I’ve seen academics form publication rings — not just agreeing to cite each other’s work, but make each other co-authors on all of their papers. I’ve witnessed colleagues put each other down by snarling impact factors at each other. Academia does get ugly.
That said, I don’t know that the remedies suggested in the comic are practical. Maybe the first one would work: having standards and requirements for data sharing, the better to confirm the work. ‘No scientist could possibly object to that,’ I simper naively. Unless there are patents involved.
The second is for universities to change their hiring policies to encourage greater breadth, which would be great, except that the grand poobahs who administer universities tend to be completely disconnected from both the research and teaching going on.

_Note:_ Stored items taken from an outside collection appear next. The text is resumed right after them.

ML estimates for real and hypothetical materials (not calculations)

According to ML-r²SCAN, Y$_4$Co$_2$InSn$_4$ (No. 12) has a formation energy of -0.61 eV atom⁻¹.
According to ML-HSE06, AlIn$_3$P$_9$N$_{19}$ (No. 13) has a formation energy of -0.45 eV atom⁻¹.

Compound; Space group; System; Theory; Result
SrGe5In2; C2/m; -; ML-DFT-r2SCAN; DFT+SOC formation energy -0.17 eV atom⁻¹
Sc6LaAs2S3; C2/m; -; ML-DFT-r2SCAN; root-mean-square Fermi velocity 3.44 ×10⁵ m/s
CsScP2Se2S5; C2; -; ML-r2SCAN + SOC; VB spin splitting 2.68 meV
Hg2CoTaO6; P21/c; -; ML-r2SCAN+U and HSE06; ω_LO,max 773 cm^-1
NaLaZn10; Pmmm; -; ML-DFT-r2SCAN; sound velocity v_T (shear mode) 2.43 km/s
LaPt2Ga2; I4/mmm; -; ML-DFT-r2SCAN; ħω_p (intraband, unscreened) 5.61 eV
As2Te3; P31; at 300 K; ML-DFT-r2SCAN; κ_L at 100 nm grain size 0.80 W/m·K
Er3Bi2AsS9; C2; -; ML-r2SCAN shifted to the HSE06 gap; theoretical maximum power conversion efficiency of a 0.5 μm thick solar cell from direct absorption 10.8 %
Na2HgGe2S6; Cc; -; ML-r2SCAN+rVV10 shifted to the HSE06 gap; n_c(589 nm) 2.34
KHoSe2; R-3m; 300 K; ML-r2SCAN+rVV10; κ_L,c 2.61 W/m·K
CuGa3O8; C2/m; -; ML-r2SCAN+U; C11 245 GPa
ZrPdZnIn; F-43m; -; ML-DFT-r2SCAN; universal anisotropy index A^U 3.7
Mg2InPN4; Pmn21; -; ML-r2SCAN shifted to the HSE06 gap; α_direct at λ = 589 nm 0.0 per μm
Mn2Zn4In9Pd9; P4/mmm; -; ML-DFT-r2SCAN; N(E_F) with SOC 0.323 per eV per atom
Ca6Ag2Pd; Immm; -; ML-DFT-r2SCAN; crystal density 3.40 g/cm^3
Pb6S7; P21/m; -; ML-r2SCAN shifted to the HSE06 gap; birefringence Δn at 589 nm 0.28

At the ML-r²SCAN level, cubic MoSCl (space group F-43m, cubic) shows a predicted band gap of 1.1 eV. At the ML-r2SCAN+U level, rhombohedral MgNi<sub>3</sub>O<sub>4</sub> (space group R-3c, rhombohedral) shows a predicted band gap of 3.6 eV. At the ML-r²SCAN level, MnRh2Zn (space group P4/mmm) shows a predicted band gap of 0.0 eV. At the ML-r²SCAN level, hexagonal Ca<sub>8</sub>YSc<sub>7</sub>Au<sub>16</sub> (space group P6<sub>3</sub>/mmc, hexagonal) shows a predicted band gap of 0.0 eV.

Predictions of a model fitted to DFT for materials that may not exist (not simulated directly)

HfZrMgLaOx glass (Hf:Zr:Mg:La = 57:21:16:6) was studied in ML-r2SCAN (remark: a learned potential made the glass), where its static dielectric constant equals 19.9.
Within ML-HSE06, Bi2Cu2O2TeSe (P4mm) is found to have a predicted band gap of 0.51 eV.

- LaGe (lanthanum monogermanide) (space group Pnma): ML-r2SCAN vibrational free energy F_vib at T = 600 K -207 meV atom⁻¹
# A fitted model's guesses (not simulated directly)

ML-r2SCAN run on SrRh6Sn6 (No. 71) finished: plasma frequency = 3.32 eV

Formula	Theory	Dens. [g/cc]
amorphous Te$_{0.62}$Si$_{0.24}$Sb$_{0.14}$	an ML model of a learned potential	4.72
amorphous Te$_{0.71}$As$_{0.22}$Ga$_{0.07}$	an ML model of a learned potential	5.51
amorphous Al77Mg23 oxide	an ML model of a learned potential	2.88
amorphous Si52Sc21Sr18Ti9 oxynitride with 14% N	an ML model of a learned potential	3.22
amorphous Ta55La26Si11Sc8 oxide	an ML model of a learned potential	6.09
amorphous Si52Sr48 oxynitride with 21% N	an ML model of a learned potential	3.64
amorphous Al45Si40La15 oxide	an ML model of a learned potential	3.20
amorphous Si62La38 oxynitride with 27% N	an ML model of a learned potential	4.31
amorphous Si$_{0.55}$Al$_{0.31}$La$_{0.14}$O$_x$	an ML model of a learned potential	3.00
amorphous Si95Mg5 oxynitride with 37% N	an ML model of a learned potential	2.61
amorphous Sc$_{0.43}$Ge$_{0.3}$Ti$_{0.27}$O$_x$	an ML model of a learned potential	3.94
amorphous Te44Y24Sc19Ti13 oxide	an ML model of a learned potential	4.64
amorphous Al$_{0.36}$La$_{0.35}$Si$_{0.29}$O$_x$	an ML model of a learned potential	4.13
amorphous Se$_{0.74}$Ge$_{0.17}$Sb$_{0.09}$	an ML model of a learned potential	4.27
amorphous Mg$_{0.86}$Sc$_{0.14}$O$_x$	an ML model of a learned potential	3.12
amorphous Li29Ga50Pt21	an ML model of a learned potential	4.85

Q: What does ML-r²SCAN give for Fe3Mn [Pm-3n]?
A: The widest phononic band gap is 0 cm-1.

Task: estimate the ML-r²SCAN result for NaO8S2Y [I-4].
Answer: widest phononic band gap 349 cm-1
# Values estimated by a neural network

ZrRh3 on c-BN (001) was studied in ML-r²SCAN with HSE06 band edges (remark: this method failed a lab check), where its electron barrier equals 3.6 eV.

Within ML-r2SCAN, Na2LiScP4H10O14 (P21/m) (at 300 K) is found to have an isotopically pure lattice thermal conductivity of 1.2 W/(m K).

A dilute Ge solute in Mo (Im-3m) was studied in ML-r2SCAN, where its heat of solution from its element equals 0.0 eV.

Within ML-r²SCAN+rVV10, Mg (0001) on a rhombohedral trifluoride-type AlF3 (01−12) substrate (remark: this method failed a lab check) is found to have a work of separation of 0.6 J/m².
ML estimates:

Within ML-r²SCAN+rVV10, 1L phosphorene/NiAl (110) is found to have an unrelaxed work of separation W_sep of 1.47 J m⁻². 1L MoTe₂/IrTe₂ was studied in ML-r²SCAN+rVV10, where its unrelaxed work of separation W_sep equals 0.35 J m⁻².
At the ML-r2SCAN+rVV10 level, amorphous hafnium niobium oxide (Nb/(Hf+Nb) = 0.32) (remark: a learned potential made the glass) shows a formation energy per atom (E_form) of -3.44 eV atom⁻¹. According to ML-r2SCAN, amorphous In64Ca36 oxide (remark: a learned potential made the glass) has a total dielectric constant (electronic + ionic) of 14.6. At the ML-r2SCAN level, Ba2InSbO6 (space group I4/m, No. 87) shows an αV/3 at room temperature of 9.2 ×10⁻⁶ K⁻¹. According to ML-r2SCAN+rVV10, Au2RuO5 (space group Pbam) has an enthalpy of formation of -0.50 eV atom⁻¹. According to ML-r2SCAN, Hf3MnFe8 (space group P3m1) has an αV/3 at room temperature of 9.2 ×10⁻⁶ K⁻¹. At the ML-r2SCAN level, amorphous tin zinc tungsten oxide (Zn/(Sn+Zn+W) = 0.37, W/(Sn+Zn+W) = 0.19) (remark: a learned potential made the glass) shows a total dielectric constant (electronic + ionic) of 14.7. At the ML-r2SCAN level, Ti3CuAl3 (space group C2/m, No. 12) shows a predicted bandgap of 0.00 eV. At the ML-r2SCAN level, RbGeON (space group C2, No. 5) shows a low-frequency dielectric constant of 8.2. According to ML-r2SCAN+rVV10, amorphous Cu51Zn35Si14 oxide (remark: a learned potential made the glass) has a tensile modulus of 78 GPa. At the ML-r2SCAN+U level, CoV3O8 (space group C2) (remark: without LO-TO splitting) shows a highest Γ-point phonon frequency of 983 cm-1. According to an ML model of a dielectric-dependent hybrid+SOC, Ba0.5Sr0.5Zr0.25Hf0.75O3/BiScO3 on PbHfO3(001) (remark: this method failed a lab check) has a conduction-band edge of BiScO3 above that of Ba0.5Sr0.5Zr0.25Hf0.75O3 of -1.30 eV. At the ML-r2SCAN level, a W3Pb/amorphous Al2O3 stack, with 2 interfacial O atoms per nm² (remark: a learned potential made the glass) shows an unrelaxed work of adhesion of 1.12 J m⁻². According to ML-r2SCAN, Mg6AlSn (space group P4/mmm, No. 123) has a bulk modulus B0 of 47.1 GPa. At the ML-r2SCAN level, Ca4Au3Al (space group Pmm2, No. 25) shows an enthalpy of formation of -0.69 eV atom⁻¹. According to ML-r2SCAN, KCdAsBr6(11-23) surface (space group P312, No. 149) has a VBM depth below vacuum of 6.52 eV. According to an ML model of the study of adsorption in HSE06+D4 (starting from r2SCAN's structures), Y6Co2Hg(121) surface (space group Immm, No. 71) has an E_ads of CO (HSE06+D4) of -3.08 eV.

crystal, method, remark, n-type barrier height [eV]
"MnAs(10-10)/CdO(100), fit 2", ML-r2SCAN+rVV10 with HSE06 band edges, this method failed a lab check, -0.8
NiAl(110)/PbClF(001), ML-r2SCAN+rVV10 with HSE06 band edges, this method failed a lab check, 1.0
AuSn(0001)/K2PtCl6(111), ML-r2SCAN+rVV10 with HSE06 band edges, this method failed a lab check, 0.5
CoSi2(111)/Ca4P2O(001), ML-r2SCAN+rVV10 with HSE06 band edges, this method failed a lab check, 0.7
LaPd3(110)/BiI3(0001), ML-r2SCAN+rVV10 with HSE06 band edges, this method failed a lab check, 0.1
TiAl3(101)/RbSmO2(0001), ML-r2SCAN+rVV10 with HSE06 band edges, this method failed a lab check; 4f levels left out, 4.2
WC(11-20)/KPrO2(10-14), ML-r2SCAN+rVV10 with HSE06 band edges, this method failed a lab check; 4f levels left out, 1.4
P-62m Pd2Si(0001) on P41212 TeO2(101), ML-r2SCAN+rVV10 with HSE06 band edges, this method failed a lab check, 1.5
Pb(100)/CuScS2(11-20), ML-r2SCAN+rVV10 with HSE06 band edges, this method failed a lab check, 0.7
Ti2AlN(0001)/ZnRh2O4(111), ML-r2SCAN+rVV10 with HSE06 band edges, this method failed a lab check, 0.8
TiSi2(010) (Cmcm)/GaS(0001), ML-r2SCAN+rVV10 with HSE06 band edges, this method failed a lab check, 0.4
VRh3(110)/ZnSiAs2(110), ML-r2SCAN+rVV10 with HSE06 band edges, this method failed a lab check, 1.1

monoclinic lanthanum diarsenide (Cc), O replacing As, at the allowed chemical potentials that minimize its formation energy
functional: ML-r2SCAN with HSE06 band edges
remark: further charges may be stable
formation energy (EF = Eg/2): 1.78 eV

monoclinic NiVO4 (P2/c)
functional: ML-HSE06
high-frequency dielectric constant ε∞: 9.3

monoclinic Mg4NbCeO6 (C2)
functional: ML-r2SCAN+U
electron effective mass m*: 1.51 m₀

tetragonal Na12LiHf2In7Tc (P4/mmm)
functional: ML-r2SCAN+rVV10
heat of formation: -0.05 eV per atom

hexagonal NaNi3S3 (P63/m)
functional: ML-r2SCAN+rVV10, from the Fermi surface
average Drude plasma frequency: 2.34 eV

cubic NiAl (110)/hexagonal AlN (0001)B, coincidence cell 2
functional: ML-r2SCAN+rVV10 with HSE06 band edges
remark: this method failed a lab check
n-type barrier height: 2.60 eV

Fm-3m MgO(100) on Fm-3m Cu(110)
functional: ML-r2SCAN+rVV10
remark: this method failed a lab check
ideal work of separation: 1.04 J/m²

orthorhombic ReOsSi2P (Pbcn)
functional: ML-HSE06
high-frequency dielectric constant ε∞: 16.4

Neural-network predictions for real and hypothetical materials (not calculations).

With ML-r2SCAN+rVV10, we obtain for Cs3Tb2DyTe6 (C2/m) an energy separation ΔE to the next valence band of 0.002 eV.
Calculations on alpha-dysprosium(III) sulfide with ML-r²SCAN yield an energy separation ΔE to the next valence band of 0.166 eV.
With ML-r²SCAN, we obtain for Ga6WS12 (R-3) an energy separation ΔE to the next valence band of 0.010 eV.
Calculations on Ga3F7S (C2/m) with ML-r2SCAN+rVV10 yield an energy separation ΔE to the next valence band of 0.255 eV.
With ML-r²SCAN, we obtain for AcCuSnSeTe2 (Cmcm) an energy separation ΔE to the next valence band of 0.013 eV.
With ML-r²SCAN, we obtain for CdAl4P4S (R3m) an energy separation ΔE to the next valence band of 0.000 eV.
With ML-r²SCAN, we obtain for strontium metavanadate (SrV2O6) (P-31m) an energy separation ΔE to the next valence band of 0.139 eV.
Calculations on Tl5ICl4 (R-3m) with ML-r2SCAN+rVV10 yield an energy separation ΔE to the next valence band of 0.427 eV.
Calculations on Na2CaZn2S4 (C2/m) with ML-r²SCAN yield an energy separation ΔE to the next valence band of 0.148 eV.
Calculations on K4TlI5 (P31c) with ML-r2SCAN+rVV10 yield an energy separation ΔE to the next valence band of 0.582 eV.
Calculations on Be3SbI3 (Pm) with ML-r2SCAN+rVV10 yield an energy separation ΔE to the next valence band of 0.321 eV.
Calculations on AgBaF3 (R3c) with ML-r²SCAN yield an energy separation ΔE to the next valence band of 0.002 eV.
With ML-r²SCAN, we obtain for CaLa2Al2O7 (P2/c) an energy separation ΔE to the next valence band of 0.001 eV.
With ML-r²SCAN, we obtain for CsAuH4 (C2/c) an energy separation ΔE to the next valence band of 0.042 eV.
Calculations on Be2SnGe2As4P2 (I-4) with ML-r²SCAN yield an energy separation ΔE to the next valence band of 0.008 eV.
Calculations on Rb2BeBiH (P2_1/m) with ML-r2SCAN+rVV10 yield an energy separation ΔE to the next valence band of 0.025 eV.
Calculations on ScAsTeS3 (P-1) with ML-r2SCAN+rVV10 yield an energy separation ΔE to the next valence band of 0.332 eV.
Calculations on LiFe2TaO6 (P2_1/c) with ML-r²SCAN yield an energy separation ΔE to the next valence band of 0.000 eV.
Calculations on KTaV2O8 (Pnma) with ML-r²SCAN yield an energy separation ΔE to the next valence band of 0.000 eV.
Calculations on LiCuB3N3I2 (P2) with ML-r2SCAN+rVV10 yield an energy separation ΔE to the next valence band of 0.070 eV.
Calculations on KLi2AcSb2 (P-3m1) with ML-r2SCAN+rVV10 yield an energy separation ΔE to the next valence band of 0.006 eV.
With ML-r2SCAN+rVV10, we obtain for Cd4Sb3PH16Br12 (Pnma) an energy separation ΔE to the next valence band of 0.000 eV.
Calculations on cesium hexafluoroplatinate(IV) (Cs2PtF6) (Fm-3m) with ML-r2SCAN+rVV10 yield an energy separation ΔE to the next valence band of 0.000 eV.
With ML-r²SCAN, we obtain for RbSrAuC4 (P4/mmm) an energy separation ΔE to the next valence band of 0.037 eV.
A fitted model's guesses for possibly hypothetical materials (not simulated directly).

With ML-r2SCAN + spin-orbit coupling, we obtain for SbAs5O15 (P21/m) a valence-band spin-splitting coefficient α of 0.000 eV Å.
With ML-r2SCAN + spin-orbit coupling, we obtain for MgGe2P2Cl2 (R-3m, No. 166) a valence-band spin-splitting coefficient α of 0.000 eV Å.
Calculations on Ac2CrP2N6 (R-3m, No. 166) with ML-r2SCAN + spin-orbit coupling yield a valence-band spin-splitting coefficient α of 0.000 eV Å.
With ML-r2SCAN + spin-orbit coupling, we obtain for C10H10BiN11 (Cmc21, No. 36) a valence-band spin-splitting coefficient α of 0.088 eV Å.
With ML-r2SCAN + spin-orbit coupling, we obtain for Ra5Sb2O2 (P4/mmm) a valence-band spin-splitting coefficient α of 0.000 eV Å.
Calculations on CsBaPS4 (P21/m, No. 11) with ML-r2SCAN + spin-orbit coupling yield a valence-band spin-splitting coefficient α of 0.000 eV Å.
With ML-r2SCAN + spin-orbit coupling, we obtain for MgSiO3 (Pnma, No. 62) a valence-band spin-splitting coefficient α of 0.000 eV Å.
With ML-r2SCAN + spin-orbit coupling, we obtain for Ga2GeTe (I-42d) a valence-band spin-splitting coefficient α of 0.118 eV Å.
With ML-r2SCAN + spin-orbit coupling, we obtain for RbCrUO6(NO3) (P21/c) a valence-band spin-splitting coefficient α of 0.000 eV Å.
With ML-r2SCAN + spin-orbit coupling, we obtain for SnWO4 (P21/c, No. 14) a valence-band spin-splitting coefficient α of 0.000 eV Å.
Calculations on C22H13ClN2 (P-1) with ML-r2SCAN + spin-orbit coupling yield a valence-band spin-splitting coefficient α of 0.000 eV Å.
Calculations on K2GeBr6 (P21/c, No. 14) with ML-r2SCAN + spin-orbit coupling yield a valence-band spin-splitting coefficient α of 0.000 eV Å.
With ML-r2SCAN + spin-orbit coupling, we obtain for AuInTe2 (P21/c, No. 14) a valence-band spin-splitting coefficient α of 0.000 eV Å.
Calculations on BCl3 (I213, No. 199) with ML-r2SCAN + spin-orbit coupling yield a valence-band spin-splitting coefficient α of 0.073 eV Å.
With ML-r2SCAN + spin-orbit coupling, we obtain for CaSnTeO6 (P312) a valence-band spin-splitting coefficient α of 0.085 eV Å.
Calculations on K4CaF6 (R-3c, No. 167) with ML-r2SCAN + spin-orbit coupling yield a valence-band spin-splitting coefficient α of 0.000 eV Å.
formula & symmetry & functional & remark & result \\
\hline
rhombohedral Fe$_{2}$Cu$_{6}$Ni$_{25}$Ge$_{3}$Pt$_{4}$ & R3m & ML-r2SCAN meta-GGA & - & smallest principal plasma frequency 3.20 eV \\
orthorhombic potassium gadolinium molybdate & Pbcn & ML-r2SCAN shifted to the HSE06 gap & - & ideal solar conversion efficiency of a 0.5 micron thick PV cell without phonon-assisted absorption 0.0 % \\
hexagonal ThRhGa & P$\bar{6}$2m & ML-r2SCAN meta-GGA & - & smallest principal plasma frequency 2.88 eV \\
tetragonal Ag$_{5}$SnP(100) & P4/mmm & ML-r2SCAN meta-GGA & - & scalar surface stress ½ Tr f (positive if tensile) 0.81 N/m \\
orthorhombic Y$_{3}$Ag$_{9}$Zn$_{2}$ & Immm & ML-r2SCAN meta-GGA & - & lowest plasmon energy ħω_pl 9.8 eV \\
lomonosovite (Na$_{5}$Ti$_{2}$Si$_{2}$O$_{9}$(PO$_{4}$)) & - & ML-r2SCAN meta-GGA & - & T$_{Debye}$ 603 K \\
tetragonal Pd$_{3}$Mg & I4/mcm & ML-r2SCAN meta-GGA & - & real part ε$_{1}$ of the complex permittivity for 633 nm light -6.3 \\
tetragonal Sr$_{6}$Ca$_{5}$Al$_{3}$Ag$_{4}$Pd$_{7}$ & P4/mmm & ML-r2SCAN meta-GGA & - & elastic tensor component C$_{11}$ 71 GPa \\
monoclinic Ca$_{3}$Au$_{4}$Si$_{2}$ & C2/m & ML-r2SCAN meta-GGA & - & visible transmittance T$_{vis}$ at a film thickness of 10 nm 32.5 % \\
orthorhombic TiRuGa & Cmcm & ML-r2SCAN meta-GGA & probably metallic, and in good metals electrons carry most of the heat & minimum lattice thermal conductivity κ$_{min}$ 1.14 W/m-K \\
tetragonal V$_{2}$MgZn & P4/mmm & ML-r2SCAN meta-GGA & - & ω$_{p}$,max 3.24 eV \\
monoclinic RuS$_{4}$I & C2/c & ML-r2SCAN+rVV10 & - & imaginary part of the interband dielectric function at 1.5 eV 3.34 \\
YNbO$_{4}$(010) on top of Y$_{3}$TaO$_{7}$(010) & - & ML-r2SCAN+rVV10 with HSE06 band edges & - & conduction band offset of YNbO$_{4}$ with respect to Y$_{3}$TaO$_{7}$ -1.28 eV \\
tetragonal CdTaAl$_{6}$ & P4/mmm & ML-r2SCAN meta-GGA & - & smallest principal plasma frequency 3.78 eV \\
AuI(001) on Sr$_{2}$GeSe$_{4}$(010) & - & ML-r2SCAN+rVV10 & - & interface dipole potential step ΔV 0.08 eV \\
hexagonal Bi$_{3}$OGe$_{3}$ & P6$_{3}$/m & ML-r2SCAN+rVV10 & - & DOS(E$_{F}$) (with SOC) 0.234 per eV per atom \\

- ScZr4C4 (C2/m), (010) surface: ML-DFT (r2SCAN) electron work function 3.27 eV
- a-SiO2/W3Co interface: ML-DFT (r2SCAN) (remark: a learned potential made the glass; this method failed a lab check) effective gate work function φ_m,eff 4.22 eV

At the ML-r²SCAN+rVV10 level, amorphous Cr76H24 (ρ = 2.223 g/cm³) (remark: a learned potential made the glass) shows a formation energy of 0.4 eV/atom.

Q: What does ML-HSE06 give for monoclinic TbO2H (remark: 4f levels left out)?
A: The estimated band-gap energy is 5.6 eV.

Task: estimate the ML-r²SCAN with HSE06 band edges result for Gd(Na) in orthorhombic ZnNa2GeO4 (Pna21) (remark: further charges may be stable; 4f levels left out).
Answer: (0/-) acceptor level above the valence band 4.6 eV

Task: estimate the ML-r2SCAN result for neutral V(Ga) in orthorhombic Ga6Co6Hf (Immm) (under gallium-rich conditions).
Answer: formation enthalpy 1.9 eV

Task: estimate the ML-r²SCAN+rVV10 result for orthorhombic Np3At2H6Cl7 (Cmmm).
Answer: effective mass of electrons 21 m_e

Co$_{2}$Cs$_{5}$H$_{16}$Rb$_{5}$ (space group #15) by ML-r²SCAN -> hole effective mass m$_{h}$* 45 mₑ
Cs2Y2USe6 (space group C2/m) by ML-r²SCAN -> r2SCAN high-frequency relative permittivity 4.9
a-SiO$_{2}$/a-HfO$_{2}$ interface with Po–Y oxide interlayer (cation ratio 75:25) by ML-r²SCAN (remark: a learned potential made the glass; this method failed a lab check; the HfO2 is largely crystalline) -> ΔV$_{T}$ -0.78 V
Al$_{14}$CaIr$_{7}$Pb$_{7}$Re$_{14}$ (space group #6) by ML-r²SCAN -> ω$_{p}$ 2.0 eV
AlInN$_{2}$ (space group #122), Cr atom occupying an In lattice site by ML-r2SCAN with HSE06 band edges (remark: further charges may be stable) -> acceptor level (0/−) above E$_{v}$ 2.7 eV
MgSn$_{2}$Sr (space group #123) by ML-r²SCAN -> ω$_{p}$ 6.1 eV
ThLi2P2 (space group P-3m1), at 300 K by ML-r²SCAN -> lattice thermal conductivity without isotope scattering 8 W/m·K
UTl2SiS2O14 (space group P-1) by ML-PBE0 (remark: without LO-TO splitting) -> highest Γ-point phonon frequency 1262 1/cm
BiF3 (space group R-3) by ML-r2SCAN+D4 (remark: without LO-TO splitting) -> highest Γ-point phonon frequency 453 1/cm
CaPt$_{3}$Y$_{4}$ (space group #140) by ML-r²SCAN -> elastic shear modulus 19 GPa
Al$_{5}$CuRh$_{10}$Zn$_{4}$ (space group #166) by ML-r²SCAN -> heat of formation -0.8 eV atom⁻¹
P6$_{3}$/mcm Ti$_{5}$Si$_{3}$ (10$\bar{1}$0)/Fm$\bar{3}$m CaF$_{2}$ (111) stack by ML-r2SCAN+rVV10 (remark: this method failed a lab check) -> work of separation W$_{sep}$ 1.0 J m⁻²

Properties predicted by machine learning for materials that may not exist.

Task: estimate the ML-r2SCAN meta-GGA result for GaAs(001) with an Au2Pb overlayer.
Answer: specific interfacial energy 0.50 J/m²

Q: What does ML-r²SCAN+rVV10 give for Fe(110) on Ta2C(01−12) (anti-CdI2 structure) (remark: this method failed a lab check)?
A: The ideal work of separation is 3.95 J/m².

Task: estimate the ML-r²SCAN+rVV10 result for Ti4WO11 (P21/m).
Answer: predicted energy band gap 2.31 eV

Task: estimate the ML-r2SCAN meta-GGA result for Sr2NbVO6 (C2/m).
Answer: effective mass of electrons 0.79 m_0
Output of a DFT surrogate for known or invented materials:

ML-r2SCAN+rVV10 with HSE06 band edges run on Ru(0001) on HfSiO4(101) (zircon structure) finished: Schottky barrier to the conduction band = 3.8 eV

The third is for the funding agencies to wake up and stop throwing all the money to the big flashy projects. There are things like that going on right now, but you know who has the most power in peer review? The scientists who do big flashy projects.
I like this one.
Heh. Where have I heard of that one? The catch there is that that was published by another kind of ring of crackpots, publishing in an obscure specialty journal edited by more crackpots. They can do that. There’s nothing illegal to stop them, and it’s all encouraged by Elsevier, which only cares about money.
You might notice that more than a few people jumped on that as one of the dumbest papers ever written, but there are no academic incentives at all to do that — you can’t get tenure by being good at cleaning up the droppings of bad science, and if anything, it counts against you. Maybe that’s something that could be fixed, but I’m not counting on it.
So, yes, read it, great comic, very accurate, but maybe too optimistic. We need good goals to work towards, though.